[PATCHv2] nvme-tcp: Implement recvmsg() receive flow

Mon Dec 1 01:02:12 PST 2025

On 11/30/25 22:38, Sagi Grimberg wrote:
> 
> 
> On 27/11/2025 13:47, Hannes Reinecke wrote:
>> On 11/27/25 08:52, Hannes Reinecke wrote:
>>> On 11/26/25 08:32, Sagi Grimberg wrote:
>>>>
>>>>
>>>> On 20/10/2025 11:58, Hannes Reinecke wrote:
>>>>> The nvme-tcp code is using the ->read_sock() interface to
>>>>> read data from the wire. While this interface gives us access
>>>>> to the skbs themselves (and so might be able to reduce latency)
>>>>> it does not interpret the skbs.
>>>>> Additionally for TLS these skbs have to be re-constructed from
>>>>> the TLS stream data, rendering any advantage questionable.
>>>>> But the main drawback for TLS is that we do not get access to
>>>>> the TLS control messages, so if we receive any of those message
>>>>> the only choice we have is to tear down the connection and restart.

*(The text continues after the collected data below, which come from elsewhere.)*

O 8.851 4.679 2.304
O 11.725 5.794 2.251
Ga 2.439 2.497 2.464
O 12.138 0.425 2.569
O 6.347 9.027 2.605
O 9.47 7.607 2.68
Ga 0.322 4.678 2.771
O 12.274 10.647 2.783
Ga 2.986 10.618 2.919
O 5.721 1.199 3.04
Ga 10.069 5.908 3.05
Ga 7.671 7.798 2.984
Ga 8.993 3.062 3.149
Ga 7.574 0.475 3.184
Ga 4.7 4.891 3.208
O 4.634 11.374 3.309
O 3.567 3.543 3.354
Ga 1.595 7.661 3.449
O 1.612 5.799 3.502
O 4.619 6.742 3.605
O 12.624 8.056 3.579
Ga 0.946 0.331 3.672
O 2.948 8.921 3.705
O 9.377 12.6 3.764
Ga 10.945 0.723 3.942
Ga 9.52 10.752 3.865
O 10.462 2.497 4.144
O 1.85 11.528 4.105
O 1.84 1.766 4.401
O 0.131 3.887 4.377
Ga 4.987 -0.001 4.5
O 7.781 2.42 4.464
O 10.02 5.214 4.732
O 7.415 7.253 4.733
O 5.761 4.46 4.78
O 6.805 12.518 4.751
Ga 12.102 9.111 4.917
O 8.172 10.165 5.045
O 12.314 0.22 5.085
Ga 3.908 8.038 5.131
O 10.894 10.527 5.061
Ga 6.056 2.729 5.322
Ga 1.189 5.556 5.292
Ga 11.477 3.807 5.481
O 5.482 9.25 5.518
O 4.753 1.5 5.602
Ga 6.264 6.003 5.57
O 2.05 7.256 5.587
Ga 7.232 8.767 5.808
Ga 2.079 10.894 5.82
Ga 1.569 2.67 5.961
O 10.806 8.245 6.011
O 0.704 9.569 5.997
Ga 8.72 2.129 6.074
O 12.341 5.558 6.121
Ga 7.721 11.728 6.137
O 3.926 11.915 6.089
O 2.193 4.434 6.32
O 4.833 6.84 6.329
Ga 9.143 5.16 6.35
O 8.916 0.387 6.481
O 3.159 9.455 6.509
O 9.876 3.452 6.576
O 12.615 2.777 6.688
Ga 12.325 12.434 6.809
O 7.124 2.709 6.914
O 7.486 5.626 6.892
Ga 10.395 9.845 6.924
Ga 4.828 10.298 6.921
Ga 11.529 6.897 6.989
O 1.309 12.003 7.112
Ga 3.943 0.67 7.232
Ga 1.626 8.369 7.245
O 6.286 11.394 7.337
O 2.574 1.918 7.386
O 7.722 8.312 7.52
O 8.902 10.916 7.497
O 10.106 5.992 7.682
O 11.699 10.935 7.657
O 11.193 0.695 7.858
Ga 2.548 5.189 7.98
O 12.777 7.702 8.029
Ga 4.621 7.338 8.089
O 2.819 6.992 8.209
Ga 9.535 12.652 8.241
O 5.366 0.939 8.409
Ga 11.982 2.312 8.359
O 3.936 4.057 8.456
O 5.016 9.065 8.487
Ga 6.814 2.055 8.604
Ga 7.614 6.682 8.613
O 10.297 9.171 8.751
Ga 1.73 11.316 8.827
O 1.826 9.457 8.927
Ga 8.437 9.456 8.941
O 3.232 12.368 8.904
O 7.936 0.582 9.014
Ga 2.311 2.714 9.092
O 5.769 6.272 9.085
Ga 6.489 12.147 9.074
O 1.447 4.421 9.246
O 0.689 1.759 9.31
O 10.742 3.262 9.284
Ga 10.196 4.995 9.29
O 8.377 5.217 9.472
Ga 11.437 10.655 9.5
Ga 5.239 4.507 9.587
Ga 12.274 7.78 9.823
O 7.043 10.449 9.78
O 6.643 3.343 9.901
O 0.314 11.734 9.929
O 9.938 11.705 9.87
O 8.175 7.895 9.985
O 11.143 6.35 10.151
Ga 5.571 9.399 10.289
Ga 3.816 0.321 10.479
O 3.41 2.157 10.522
O 1.023 7.048 10.47
Ga 2.385 8.526 10.487
Ga 0.238 0.612 10.693
O 12.037 9.405 10.747
O 5.553 12.552 10.659
O 11.277 0.967 10.823
O 3.905 9.873 10.874
Ga 0.829 5.221 10.956
Ga 7.862 4.442 11.102
O 12.379 3.792 11.323
O 4.701 4.702 11.337
Ga 10.777 2.735 11.354
O 3.42 7.234 11.377
Ga 9.654 12.801 11.351
O 9.78 4.408 11.469
O 9.063 1.758 11.579
O 6.037 8.184 11.601
Ga 7.902 7.778 11.823
Ga 10.74 5.913 11.942
Ga 5.121 6.498 11.912
O 3.098 12.268 11.921
Ga 3.508 3.415 11.991
O 7.065 5.956 12.046
O 1.911 4.243 12.121
O 8.001 12.097 12.123
O 1.109 1.301 12.193
O 1.738 9.226 12.156
Ga 6.239 12.435 12.34
Ga 0.045 9.947 12.374
O 12.444 6.053 12.542
Ga 3.661 10.479 12.629
O 9.53 7.042 12.716
Ga 0.447 2.991 12.755
O 7.565 3.662 12.758

A periodic cell (Ga72O110, charge -1, net moment 1 μB), relaxed in r2SCAN:
182
Lattice="12.8044 0 0 0 12.8044 0 0 0 12.8044" pbc="T T T"
O 8.52 9.335 0.059
O 0.161 11.792 0.061
O 6.188 1.304 0.247
Ga 7.96 1.885 0.205
O 10.283 12.082 0.183
O 11.619 1.977 0.288
Ga 2.918 7.593 0.268
O 5.338 11.064 0.449
Ga 1.877 12.668 0.481
O 11.78 8.869 0.657
O 3.659 2.489 0.829
O 4.335 6.353 0.795
Ga 8.737 11.112 0.77
Ga 11.701 0.216 0.851
Ga 9.94 8.593 1.056
O 4.013 8.899 1.072
Ga 7.207 4.986 1.19
Ga 12.598 7.307 1.188
O 2.453 11.004 1.274
O 1.578 7.45 1.468
Ga 5.293 2.246 1.628
O 0.996 3.442 1.726
O 6.793 6.687 1.77
O 8.415 1.645 1.98
O 5.821 4.016 2.016
O 11.169 4.23 1.976
Ga 5.086 7.62 1.996
O 1.922 0.743 2.117
O 9.729 10.178 2.146
O 7.437 11.719 2.052
Ga 5.906 10.715 2.182
O 10.807 2.979 2.255
Ga 2.386 2.51 2.549
O 8.617 4.725 2.478
O 11.878 6.343 2.612
O 12.065 0.214 2.667
Ga 0.199 4.761 2.733
O 9.447 7.583 2.651
O 6.322 8.994 2.657
Ga 2.93 10.576 2.944
O 5.667 1.123 3.03
Ga 10.1 5.844 2.97
Ga 7.659 7.742 2.964
Ga 9.007 3.014 3.112
Ga 7.547 0.448 3.208
Ga 4.678 4.838 3.275
O 0.142 8.73 3.342
O 4.583 11.349 3.324
Ga 1.644 7.708 3.378
O 3.487 3.552 3.482
O 1.582 5.861 3.501
O 4.643 6.691 3.633
Ga 0.921 0.275 3.704
O 3.073 8.872 3.691
Ga 9.544 10.713 3.849
O 9.331 12.552 3.783
Ga 10.921 0.596 4.086
O 1.802 11.468 4.138
O 1.834 1.725 4.43
O 7.757 2.339 4.426
O 0.11 3.918 4.364
O 10.308 2.297 4.528
Ga 4.966 12.784 4.509
O 10.07 5.165 4.707
O 7.441 7.208 4.732
O 5.77 4.42 4.825
O 6.778 12.439 4.752
Ga 12.251 9.308 4.857
O 10.959 10.643 5.03
O 8.24 10.124 5.064
O 12.375 0.234 5.165
Ga 3.93 8.021 5.165
Ga 1.203 5.557 5.279
Ga 6.129 2.694 5.37
Ga 11.509 3.828 5.55
O 5.53 9.23 5.533
O 4.789 1.49 5.63
Ga 6.276 5.978 5.582
O 2.047 7.269 5.635
Ga 7.276 8.731 5.802
O 10.951 8.32 5.902
Ga 2.139 10.925 5.879
Ga 8.899 2.138 5.979
Ga 1.615 2.668 5.981
O 0.746 9.636 6.105
Ga 7.754 11.718 6.133
O 3.937 11.911 6.11
O 12.381 5.568 6.18
O 2.228 4.444 6.317
Ga 9.168 5.199 6.317
O 4.844 6.811 6.362
O 8.932 0.379 6.496
O 3.213 9.444 6.53
O 12.672 2.793 6.729
O 9.921 3.537 6.705
O 7.251 2.698 6.898
O 7.506 5.616 6.911
Ga 10.456 9.867 6.883
Ga 4.884 10.269 6.946
Ga 12.393 12.478 6.888
Ga 11.57 6.969 6.952
O 1.371 12.05 7.174
Ga 3.997 0.678 7.262
Ga 1.656 8.37 7.267
O 2.62 1.922 7.409
O 6.318 11.39 7.353
O 7.763 8.298 7.522
O 8.941 10.897 7.495
O 10.1 6.118 7.653
O 11.717 10.974 7.677
O 11.207 0.738 7.869
Ga 2.556 5.196 7.99
Ga 4.66 7.311 8.131
O 0.011 7.694 8.061
Ga 9.569 12.645 8.242
O 2.846 6.997 8.268
O 5.441 0.953 8.414
Ga 12.024 2.334 8.401
O 3.948 4.06 8.484
O 5.07 9.043 8.508
Ga 6.917 2.056 8.579
Ga 7.667 6.67 8.624
O 10.36 9.136 8.706
O 1.856 9.466 8.938
Ga 8.489 9.453 8.929
Ga 1.776 11.328 8.877
O 3.286 12.375 8.941
O 7.994 0.569 9.062
Ga 2.355 2.718 9.12
O 5.818 6.246 9.12
Ga 6.521 12.151 9.094
Ga 10.25 5.038 9.202
O 0.733 1.754 9.336
O 10.803 3.314 9.328
O 1.447 4.419 9.256
O 8.451 5.214 9.499
Ga 11.467 10.635 9.508
Ga 5.281 4.468 9.607
Ga 12.289 7.767 9.847
O 7.097 10.449 9.793
O 6.708 3.326 9.901
O 9.947 11.66 9.877
O 8.232 7.897 9.989
O 0.343 11.733 9.967
O 11.205 6.296 10.188
Ga 5.617 9.408 10.312
Ga 3.834 0.314 10.537
O 3.471 2.157 10.544
O 1.029 7.046 10.549
Ga 2.437 8.521 10.469
Ga 0.247 0.621 10.734
O 11.271 0.975 10.72
O 5.564 12.513 10.673
O 12.059 9.397 10.759
O 3.94 9.878 10.869
Ga 0.846 5.208 10.977
Ga 7.916 4.423 11.133
O 3.478 7.205 11.318
Ga 9.663 12.795 11.336
Ga 10.797 2.724 11.353
O 12.399 3.791 11.4
O 4.754 4.667 11.361
O 9.079 1.75 11.597
O 9.789 4.357 11.6
O 6.08 8.188 11.618
Ga 7.946 7.766 11.832
Ga 5.189 6.48 11.899
Ga 3.543 3.406 12.031
O 7.111 5.948 12.023
Ga 10.774 5.857 11.991
O 3.126 12.242 11.98
O 1.952 4.25 12.127
O 1.789 9.262 12.12
O 1.221 1.313 12.163
O 7.989 12.131 12.156
Ga 0.09 9.973 12.383
Ga 6.208 12.388 12.373
O 12.435 6.024 12.692
O 9.59 7.064 12.703
Ga 3.61 10.424 12.653
Ga 0.51 2.965 12.797
O 7.512 3.632 12.78

A periodic cell (Ga72O110, charge -1, net moment 1 μB), relaxed in HSE06:
182
Lattice="12.8044 0 0 0 12.8044 0 0 0 12.8044" pbc="T T T"
O 8.528 9.327 0.057
O 0.161 11.776 0.079
Ga 7.971 1.908 0.226
O 10.284 12.089 0.192
O 6.212 1.308 0.258
O 11.648 1.966 0.263
Ga 2.922 7.612 0.27
O 5.353 11.079 0.453
Ga 1.875 12.659 0.475
O 11.78 8.854 0.655
Ga 11.708 0.222 0.848
O 3.676 2.488 0.817
O 4.337 6.368 0.786
Ga 8.745 11.102 0.767
Ga 9.94 8.585 1.051
O 4.021 8.905 1.077
Ga 7.208 4.982 1.208
Ga 12.602 7.292 1.173
O 2.471 11.008 1.278
O 1.578 7.442 1.466
Ga 5.295 2.241 1.634
O 0.998 3.45 1.714
O 6.791 6.68 1.771
O 8.401 1.662 2.006
O 5.828 4.009 2.027
O 11.146 4.183 1.987
Ga 5.086 7.616 1.997
O 1.911 0.746 2.107
O 7.447 11.71 2.05
O 9.72 10.165 2.15
Ga 5.913 10.713 2.181
O 10.763 2.983 2.279
Ga 2.377 2.507 2.538
O 8.619 4.727 2.494
O 11.874 6.303 2.576
O 9.441 7.571 2.64
O 6.328 8.989 2.643
O 12.063 0.228 2.668
Ga 0.214 4.758 2.735
Ga 2.94 10.583 2.949
O 5.671 1.106 3.022
Ga 10.1 5.847 2.981
Ga 7.656 7.736 2.959
Ga 7.546 0.433 3.199
Ga 8.975 3.021 3.152
Ga 4.681 4.83 3.283
O 4.594 11.346 3.328
Ga 1.641 7.71 3.37
O 0.123 8.697 3.362
O 3.5 3.536 3.454
O 1.573 5.867 3.511
O 4.636 6.684 3.622
Ga 0.916 0.276 3.7
O 3.064 8.874 3.691
Ga 9.544 10.713 3.85
O 9.334 12.549 3.785
Ga 10.918 0.603 4.084
O 1.813 11.477 4.141
O 1.808 1.738 4.42
O 0.093 3.927 4.361
O 10.29 2.289 4.537
O 7.742 2.36 4.457
Ga 4.981 12.785 4.51
O 10.069 5.172 4.712
O 7.428 7.22 4.727
O 6.787 12.441 4.75
O 5.756 4.426 4.843
Ga 12.249 9.299 4.871
O 10.952 10.625 5.031
O 8.238 10.129 5.068
O 12.366 0.217 5.16
Ga 3.92 8.03 5.168
Ga 1.203 5.569 5.287
Ga 6.125 2.708 5.404
O 5.525 9.234 5.536
O 4.799 1.486 5.632
Ga 11.508 3.837 5.556
Ga 6.276 5.986 5.583
O 2.053 7.273 5.639
Ga 7.27 8.739 5.797
O 10.958 8.321 5.924
Ga 2.138 10.926 5.88
Ga 8.893 2.14 5.991
Ga 1.607 2.668 5.979
O 0.753 9.633 6.104
Ga 7.754 11.724 6.137
O 3.939 11.915 6.117
O 12.38 5.578 6.175
O 2.215 4.442 6.317
Ga 9.177 5.205 6.325
O 4.85 6.829 6.352
O 8.915 0.388 6.51
O 3.213 9.45 6.528
O 12.666 2.796 6.725
O 9.918 3.542 6.698
O 7.247 2.705 6.922
O 7.516 5.632 6.899
Ga 10.45 9.869 6.888
Ga 4.884 10.273 6.944
Ga 12.387 12.467 6.884
Ga 11.576 6.97 6.966
O 1.363 12.039 7.176
Ga 3.999 0.679 7.262
Ga 1.661 8.371 7.271
O 2.622 1.923 7.403
O 6.317 11.393 7.353
O 7.753 8.302 7.516
O 8.94 10.905 7.492
O 10.113 6.108 7.656
O 11.716 10.968 7.678
O 11.203 0.73 7.858
Ga 2.572 5.183 7.987
Ga 4.658 7.317 8.12
O 0.015 7.701 8.068
Ga 9.565 12.647 8.247
O 2.853 6.984 8.25
O 5.441 0.949 8.413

>>>>> This patch switches the receive side over to use recvmsg(), which
>>>>> provides us full access to the TLS control messages and is also
>>>>> more efficient when working with TLS as skbs do not need to be
>>>>> artificially constructed.
>>>>
>>>> Hannes,
>>>>
>>>> I generally agree with this approach. I'd like to point out though
>>>> that this is going to give up running RX from directly from softirq 
>>>> context.
>>>
>>> Yes.
>>>
>>>> I've gone back and forth on weather nvme-tcp should do that, but never
>>>> got to do a thorough comparison between the two. This probably shuts
>>>> the door on that option.
>>>>
>>> The thing with running from softirq context is that it would only
>>> make sense if we could _ensure_ that the softirq context is running
>>> on the cpu where the blk-mq hardware context is expecting it to.

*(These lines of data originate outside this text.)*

Cu 6.529 3.73 10.107
Cu -0.017 5.011 10.111
Cu 8.742 5.01 10.101
Cu -2.183 6.272 10.117
Cu 2.176 6.289 10.099
Cu 6.565 6.282 10.075
Cu 4.344 7.546 10.086
Cu 8.713 7.542 10.148
Cu -2.21 8.797 10.131
Cu 2.177 8.793 10.137
Cu 6.535 8.777 10.089
Cu -4.404 10.036 10.103
Cu -0.024 10.035 10.102
Cu 4.323 10.05 10.091
Cu -2.19 11.286 10.066
Cu 2.196 11.308 10.126
Cu 6.533 11.323 10.078
Cu 8.711 2.509 10.169
Cu 10.884 3.762 10.185
Cu 5.057 1.21 12.023
Cu 2.938 5.003 12.027
Cu 7.26 4.992 12.048
Cu 5.111 6.262 12.025
Cu -3.648 11.283 12.046
Cu 0.694 11.291 12.044
Cu 5.018 11.314 12.019
Cu 0.812 3.772 12.145
Cu 5.097 3.824 12.133
Cu -3.613 6.347 12.138
Cu 0.753 6.318 12.117
Cu -1.414 7.553 12.105
Cu 0.708 8.775 12.126
Cu 5.04 8.83 12.073
Cu 7.2 10.057 12.121
Cu 0.759 1.188 12.17
Cu 9.454 1.202 12.208
Cu 7.164 2.469 12.178
Cu 11.589 2.502 12.214
Cu -1.486 5.033 12.188
Cu 2.986 7.438 12.197
Cu 7.235 7.443 12.194
Cu -3.689 8.813 12.198
Cu -1.416 10.086 12.204
Cu 2.927 2.417 12.269
Cu 9.383 3.742 12.259
Cu 2.83 10.027 12.284
H 0.011 7.586 13.099
N 6.237 9.326 13.797
N 0.539 4.549 13.942
N 0.178 1.305 14.036
N 7.508 1.81 14.025
N 4.582 3.681 14.006
N -0.749 5.022 14.032
N 9.281 5.866 14.01
N 8.804 1.354 14.086
N -0.991 2.025 14.077
N 9.143 4.505 14.131
N 3.035 7.895 14.142
N 6.698 8.048 14.057
N -3.331 9.474 14.059
N -2.075 10.034 14.07
N 3.647 2.692 14.188
N 2.545 9.182 14.22
C 5.652 9.741 14.933
H 5.192 10.713 15.018
C 7.011 1.657 15.249
C 4.936 4.097 15.217
C 1.071 4.703 15.157
C 9.084 6.369 15.223
C -3.878 9.808 15.23
C -1.965 10.656 15.24
C 8.99 0.977 15.345
C 0.539 1.129 15.306
C -0.893 5.415 15.292
C 6.352 7.802 15.315
C -1.228 2.243 15.37
C 8.867 4.299 15.421
H 2.079 4.41 15.395
H 5.685 4.859 15.368
H -3.934 7.424 15.422
C 2.938 7.376 15.356
H 6.011 1.95 15.52
C 3.53 2.57 15.514
C 2.15 9.334 15.474
H -4.874 9.514 15.519
H -1.065 11.167 15.537
H 1.409 0.559 15.584
H 3.268 6.385 15.618
H 9.923 0.575 15.703
H 11.013 2.824 15.712
H -1.812 5.823 15.676
H 8.706 3.326 15.849
H 6.594 6.881 15.822
N 5.713 8.835 15.901
H 1.668 10.216 15.855
H 2.878 1.86 15.989
N 0.214 5.237 16.029
N -3.063 10.538 16.002
N 7.899 1.141 16.112
N 8.821 5.431 16.14
N -0.309 1.692 16.174
N 4.306 3.429 16.194
H -0.074 7.609 16.185
N 2.391 8.243 16.234
H -1.687 8.45 16.625
C -0.616 8.326 16.791
H 4.773 5.576 17.39
H 4.796 7.356 17.483
H 4.39 10.026 17.62
N 0.005 8.983 17.685
C 4.575 6.441 18.034
H -1.801 10.016 18.102
H 2.054 11.309 18.108
H 0.301 6.126 18.249
H -0.297 10.926 18.384
N 3.206 6.425 18.52
C -0.773 9.946 18.462
C 3.786 9.957 18.513
H 3.116 4.316 18.582
Hf 2.084 8.14 18.585
C 2.556 10.615 18.769
H 5.293 6.372 18.868
H -1.149 6.761 19.051
C 2.982 5.182 19.242
C -0.115 6.416 19.223
H -0.762 9.649 19.509
C 4.091 9.147 19.628
H 1.984 5.143 19.669
H 4.958 8.515 19.734
H -0.173 5.493 19.815
N 0.687 7.427 19.889
C 2.106 10.206 20.043
H 3.705 5.074 20.066
H 1.198 10.529 20.528
C 3.046 9.289 20.57
C 0.165 7.711 21.202
H -0.893 8.016 21.161
H 2.986 8.783 21.521
H 0.728 8.504 21.691
H 0.207 6.82 21.844

A slab (C16Cu108H16N24), relaxed in r2SCAN+rVV10 with the first 54 atoms held:
164
Lattice="13.0813 0 0 -6.5407 11.3288 0 0 0 25" pbc="T T F"
Cu 2.907 0 6
Cu 7.267 0 6
Cu 11.628 0 6
Cu 0.727 1.259 6
Cu 5.087 1.259 6
Cu 9.448 1.259 6
Cu -1.454 2.518 6
Cu 2.907 2.518 6
Cu 7.267 2.518 6
Cu 0.727 3.776 6
Cu 5.087 3.776 6
Cu 9.448 3.776 6
Cu -1.454 5.035 6
Cu 2.907 5.035 6
Cu 7.267 5.035 6
Cu -3.634 6.294 6
Cu 0.727 6.294 6
Cu 5.087 6.294 6
Cu -1.454 7.553 6
Cu 2.907 7.553 6
Cu 7.267 7.553 6
Cu -3.634 8.811 6
Cu 0.727 8.811 6
Cu 5.087 8.811 6
Cu -5.814 10.07 6
Cu -1.453 10.07 6
Cu 2.907 10.07 6
Cu 1.454 0 8.056
Cu 5.814 0 8.056
Cu 10.174 0 8.056
Cu -0.727 1.259 8.056
Cu 3.634 1.259 8.056
Cu 7.994 1.259 8.056
Cu 1.454 2.518 8.056
Cu 5.814 2.518 8.056
Cu 10.174 2.518 8.056
Cu -0.727 3.776 8.056
Cu 3.634 3.776 8.056
Cu 7.994 3.776 8.056
Cu -2.907 5.035 8.056
Cu 1.454 5.035 8.056
Cu 5.814 5.035 8.056
Cu -0.727 6.294 8.056
Cu 3.634 6.294 8.056
Cu 7.994 6.294 8.056
Cu -2.907 7.553 8.056
Cu 1.454 7.553 8.056
Cu 5.814 7.553 8.056
Cu -5.087 8.811 8.056
Cu -0.727 8.811 8.056
Cu 3.634 8.811 8.056
Cu -2.907 10.07 8.056
Cu 1.454 10.07 8.056
Cu 5.814 10.07 8.056
Cu 8.715 0 10.076
Cu 2.161 1.254 10.138
Cu 6.533 1.254 10.069
Cu 10.879 1.276 10.113
Cu 4.339 2.519 10.108
Cu 2.17 3.73 10.124
Cu 6.527 3.738 10.121
Cu 0.006 4.998 10.105
Cu 4.355 5.015 10.064
Cu 8.744 5.017 10.105
Cu -2.178 6.271 10.09
Cu 2.169 6.278 10.106
Cu 6.561 6.275 10.073
Cu 0.007 7.551 10.089
Cu 4.338 7.552 10.108
Cu -2.216 8.823 10.107
Cu 2.157 8.782 10.106
Cu 6.537 8.769 10.102
Cu -4.408 10.032 10.112
Cu -0.023 10.041 10.14
Cu 4.354 10.05 10.073
Cu -2.192 11.299 10.078
Cu 6.544 11.312 10.089
Cu -0.013 2.498 10.156
Cu 8.715 2.512 10.163
Cu 10.897 3.772 10.189
Cu 8.725 7.534 10.154
Cu 5.063 1.221 12.039
Cu 5.109 6.278 12.041
Cu -1.454 7.612 12.025
Cu 5.053 11.309 12.038
Cu 7.255 0.002 12.061
Cu 2.926 5.006 12.069
Cu 7.277 4.987 12.065
Cu 0.713 6.341 12.106
Cu 5.035 8.835 12.131
Cu 2.897 10.049 12.054
Cu -3.656 11.263 12.063
Cu 0.748 1.146 12.193
Cu 9.475 1.181 12.195
Cu 2.93 2.385 12.242
Cu 7.175 2.497 12.18
Cu 11.588 2.53 12.21
Cu 0.82 3.687 12.18
Cu 9.405 3.733 12.228
Cu 5.096 3.843 12.158
Cu -1.407 5.072 12.172
Cu -3.565 6.325 12.158
Cu 7.272 7.413 12.166
Cu 2.966 7.469 12.182
Cu -3.693 8.8 12.203
Cu 0.712 8.859 12.219
Cu 7.196 10.014 12.164
Cu -1.426 10.104 12.231
N -0.199 5.523 13.789
N 6.153 9.127 13.862
N 8.718 1.121 14.024
N 0.081 1.254 14.034
N 7.48 1.728 13.974
N 4.464 3.737 14.013
N 0.682 4.469 14.008
N 9.49 5.789 14.036
N 2.431 7.734 14.036
N 6.744 7.884 14.018
N -3.323 9.403 14.049
N -1.058 2.027 14.061
N 3.629 2.648 14.113
N 9.171 4.45 14.071
N 1.384 8.634 14.061
N -2.074 9.986 14.102
C -0.394 6.082 15.001
H -1.025 6.947 15.136
C 5.638 9.429 15.072
C 6.948 1.559 15.187
C -3.885 9.657 15.235
C 8.823 0.628 15.259
C 0.381 1.012 15.312
C 4.747 4.1 15.266
C 0.928 4.489 15.312
C 9.433 6.209 15.298
C 6.535 7.548 15.287
C 2.809 7.584 15.307
C 1.227 8.953 15.349
H 5.116 10.354 15.263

>>> Not only would that require fiddling with RFS contexts, but we also
>>> found that NVMe-over-fabrics should _not_ try to align with hardware
>>> interrupts but rather rely on the driver to abstract things away.
>>>
>>>> Having said that, I am fine with this approach. recvmsg is a saner 
>>>> interface.
>>>>
>>> Thanks!
>>>
>>>
>>> [ .. ]>> @@ -1023,40 +1030,32 @@ static int nvme_tcp_recv_ddgst(struct
>>>>> nvme_tcp_queue *queue,
>>>>>       return 0;
>>>>>   }
>>>>> -static int nvme_tcp_recv_skb(read_descriptor_t *desc, struct 
>>>>> sk_buff *skb,
>>>>> -                 unsigned int offset, size_t len)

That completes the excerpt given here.